But there's bitter irony in the fact that Dr. Jack writes this as he contemplates whether expanded admissions to private high schools is worth considering as a solution: “The use of federal dollars to place students in private schools, instead of improving public education, further disenfranchises public schools, removes funds from districts and schools that are already financially strapped, and sidesteps the problems plaguing the education system.” How does he address this issue, yet not spend a single moment talking about this same structural dynamic within higher education?
Harvard, for example (ahem), has a freshman retention rate of 99% and a 6-year graduation rate of 96%. Students from the bottom 20% of the income distribution have a 58% of rising to the top 20%. Money is not everything. Going to these schools can come with significant social and emotional costs, and I do not want to be dismissive of that.
But this book takes our system of higher education as a given and casts making the most elite institutions more welcoming to low-income students as something urgent to address. Yet both the history and the present of these colleges and universities suggest that they exist to reproduce inequality, in particular class and wealth inequality, and that the students who attend them can already expect significantly better outcomes than their peers.

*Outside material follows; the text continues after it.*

DFT (r2SCAN) predicts that BaMgAl (Pnma) has a CIE 1976 lightness of 78, a CIELAB a* (+ red, − green) of 1, a CIELAB b* of -4 and a C* (CIELAB color) of 4.
DFT (r2SCAN) predicts that the 99Ru Mössbauer spectrum of CrMn2Ru (Fm-3m) has a δ_IS (Ru, rel. to Ru metal) of -0.18 mm/s and a Ru Mössbauer quadrupole coupling constant e²qQ of 0.00 mm/s.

The book succeeds in being an interesting window into the experiences of students who are experiencing the culture shock of elite education. It has some good ideas to take away if you are an administrator at one of these top schools, which is probably why I was exposed to it in the first place (and why the school where I worked paid him an extremely hefty speaker's fee to come for a day). But it takes certain ideas about the structure of higher education and the desirability or possibility of making these institutions welcoming to low-income students as a given.